There is a lot of hype in the software development market. ASP.NET, Python, Ruby on Rails, Spring, Hibernate, Tapestry - all these and more are having their day in the limelight. The brightest floodlight, funded by Microsoft, shines on ASP.NET. Thus, the most hyped technology is used by all managers worth their suits. But take away the commercial sponsorship, and what remains? Python, Ruby on Rails, Spring, Hibernate and Tapestry. These are all free of commercial interest. This is not hype, it is a trend. A trend to lightweight frameworks and more productive languages, where the programmer can say what they mean without burying the intent is a heap of compiler crutches. The hype, sponsored by corporate marketing departments, is for ball-and-chain languages and their heavyweight frameworks. Incidentally, victims of the hype tend to require armies of consultants and training, creating a lucrative industry where none is needed. The over-engineering of overly-restrictive languages and over-complex frameworks, and the groaning and straining of developers as they work under this crushing weight, is a dead loss. Nothing is gained, except by vendors, who make oodles of dosh from their consultants and trainers. So the developers rebel. Unencumbered by industry greed, they create their own languages and frameworks. This is the trend. Sun can't even keep Java programmers on their own official frameworks - they write their own lightweight diversions around the gridlocks of JEE.

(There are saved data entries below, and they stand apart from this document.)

{"formula": "SiI4 on bare alpha-Al2O3(0001)", "case": "coverage 0.73 per nm², reacted: split into SiI3 (on Al and O) and I (on Al), 1 I-Si bond opened", "xc": "HSE06-D3//r2SCAN+rVV10", "remark": "not checked against measurements; other products may be lower", "reactive adsorption energy from the gas (negative if exothermic) [eV]": -3.29}
{"formula": "InMe3 adsorbed on amorphous SiO2 with 4.1 Si-CH3 per nm²", "case": "coverage 0.69 per nm², reacted: split into InC2H6 (on O) and CH3 (on Si), 1 In-C bond opened", "xc": "HSE06-D3//r2SCAN+rVV10", "remark": "not checked against measurements; one small patch, and a learned potential made the glass; other products may be lower", "reactive adsorption energy from the gas (negative if exothermic) [eV]": -1.78}
{"formula": "ZnEt2 adsorbed on bare wurtzite ZnO(10-10)", "case": "coverage 0.54 per nm², reacted: split into ZnC2H5 (on O) and C2H5 (on Zn), 1 Zn-C bond opened", "xc": "ωB97M-V//r2SCAN+rVV10", "remark": "not checked against measurements; other products may be lower", "reactive adsorption energy from the gas (negative if exothermic) [eV]": -1.80}
{"formula": "SiH3 on OH/H-terminated Si(100)-(2×1), one of each per dimer, with the OH groups all on one side of the dimer row", "case": "coverage 0.85 per nm², reacted: SiOH4 (with OH from the surface, unbound)", "xc": "HSE06-D3//r2SCAN+rVV10", "remark": "not checked against measurements; other products may be lower", "reactive adsorption energy from the gas (negative if exothermic) [eV]": -1.17}
{"formula": "B2H6 on pristine cubic (bixbyite) Y2O3(111)", "case": "coverage 0.52 per nm², reacted: split into BH4 (on Y) and BH2 (on O), 2 B-H bonds opened", "xc": "rev-vdW-DF2//r2SCAN+rVV10", "remark": "not checked against measurements; other products may be lower", "reactive adsorption energy from the gas (negative if exothermic) [eV]": -2.56}
{"formula": "HCOOH adsorbate on a clean amorphous InGaZnO4 substrate", "case": "coverage 0.86 per nm², reacted: split into CHO2 (on In and Zn) and H (on O), 1 O-H bond opened", "xc": "RPBE-D3//r2SCAN+rVV10", "remark": "not checked against measurements; one small patch, and a learned potential made the glass; other products may be lower", "reactive adsorption energy from the gas (negative if exothermic) [eV]": -1.83}
{"formula": "SiH2(NEt2)2 adsorbed on hydroxylated rutile SnO2(110), with 4.7 terminal OH and 4.7 bridging OH per nm²", "case": "coverage 0.58 per nm², reacted: SiC8H23N2 (with H from the surface, on O)", "xc": "RPBE-D3//r2SCAN+rVV10", "remark": "not checked against measurements; depends on the slab's thickness; other products may be lower", "reactive adsorption energy from the gas (negative if exothermic) [eV]": -0.99}
{"formula": "atomic Cl adsorbed on GaN(0001), with three Cl for every four top Ga atoms", "case": "coverage 0.95 per nm², reacted: on 1 Ga, Cl came loose from the slab, and in the surface 4 Ga-Cl bonds opened and 1 Ga-Cl bond formed", "xc": "RPBE-D3//r2SCAN+rVV10", "remark": "not checked against measurements; the slab has an unscreened polarization field; other products may be lower", "reactive adsorption energy from the gas (negative if exothermic) [eV]": -1.13}
{"formula": "hexafluoroacetylacetone (enol) adsorbed on AlN(0001), with NH2 on three in four of the top Al atoms and NH3 on the rest", "case": "coverage 1.00 per nm², reacted: split into C5HO2F6 (unbound) and H (on N), 1 O-H bond opened", "xc": "HSE06-D3//r2SCAN+rVV10", "remark": "not checked against measurements; the slab has an unscreened polarization field; other products may be lower", "reactive adsorption energy from the gas (negative if exothermic) [eV]": -1.22}
{"formula": "acetic acid adsorbed on bare TiN(111), ending in Ti", "case": "coverage 1.08 per nm², reacted: split into C2H3O2 (on Ti) and H (on Ti), 1 O-H bond opened", "xc": "r2SCAN+rVV10", "remark": "this method missed its lab check; the slab's magnetism is unchecked; the slab's magnetism is probably much exaggerated; other products may be lower", "reactive adsorption energy from the gas (negative if exothermic) [eV]": -5.34}
{"formula": "GaMe3 adsorbed on bare Pt(111)", "case": "coverage 0.94 per nm², reacted: split into GaCH3 (on Pt) and 2 × CH3 (on Pt), 2 Ga-C bonds opened", "xc": "vdW-DF2", "remark": "the same calculation in r2SCAN+rVV10 missed its lab check", "reactive adsorption energy from the gas (negative if exothermic) [eV]": -2.79}
{"formula": "acetone adsorbed on Ru(0001), with a full layer of H in fcc hollows", "case": "coverage 0.99 per nm², reacted: C3H7O (with H from the surface, on Ru)", "xc": "rev-vdW-DF2", "remark": "not checked against measurements; other products may be lower", "reactive adsorption energy from the gas (negative if exothermic) [eV]": -0.82}
{"formula": "AsH3 adsorbed on bare C54-TiSi2(001)", "case": "coverage 0.64 per nm², reacted: split into AsH2 (on Si and Ti) and H (on Si and Ti), 1 As-H bond opened", "xc": "RPBE", "remark": "not checked against measurements; the thin slab distorts; the surface is metastable, as it has a lower form; other products may be lower", "reactive adsorption energy from the gas (negative if exothermic) [eV]": -0.73}
{"formula": "GaMe3 adsorbed on bare Ge(100), with buckled dimers (p(2×2))", "case": "coverage 0.78 per nm², reacted: split into GaC2H6 (on Ge) and CH3 (on Ge), 1 Ga-C bond opened", "xc": "HSE06-D3//r2SCAN+rVV10", "remark": "the same calculation in r2SCAN+rVV10 missed its lab check; other products may be lower", "reactive adsorption energy from the gas (negative if exothermic) [eV]": -2.23}
{"formula": "HCl(ads) on bare β-phase Si3N4(10-10)", "case": "coverage 0.76 per nm², reacted: split into Cl (on Si) and H (on N), 1 Cl-H bond opened", "xc": "RPBE-D3//r2SCAN+rVV10", "remark": "not checked against measurements; other products may be lower", "reactive adsorption energy from the gas (negative if exothermic) [eV]": -3.91}
{"formula": "Hf(NMe2)4 adsorbed on hydroxylated monoclinic HfO2(-111), with 2.3 terminal OH and 2.3 bridging OH per nm²", "case": "coverage 0.76 per nm², reacted: split into HfC6H18N3 (on Hf and O) and C2H7N (with H from the surface, unbound), 1 Hf-N bond opened", "xc": "ωB97M-V//r2SCAN+rVV10", "remark": "not checked against measurements; other products may be lower", "reactive adsorption energy from the gas (negative if exothermic) [eV]": -4.28}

There is another, older trend - programmers used to be excited by their jobs, but now they tend to view it as a necessary chore. Much like the workers in mass-production industries. The industry pundits, who can't breath while they eat because their lone brain cell is incapable of multi-tasking, consider this to be a sign that the software industry is maturing. Speak to someone working with Ruby, Python or even Lisp about their work. The excitement is back.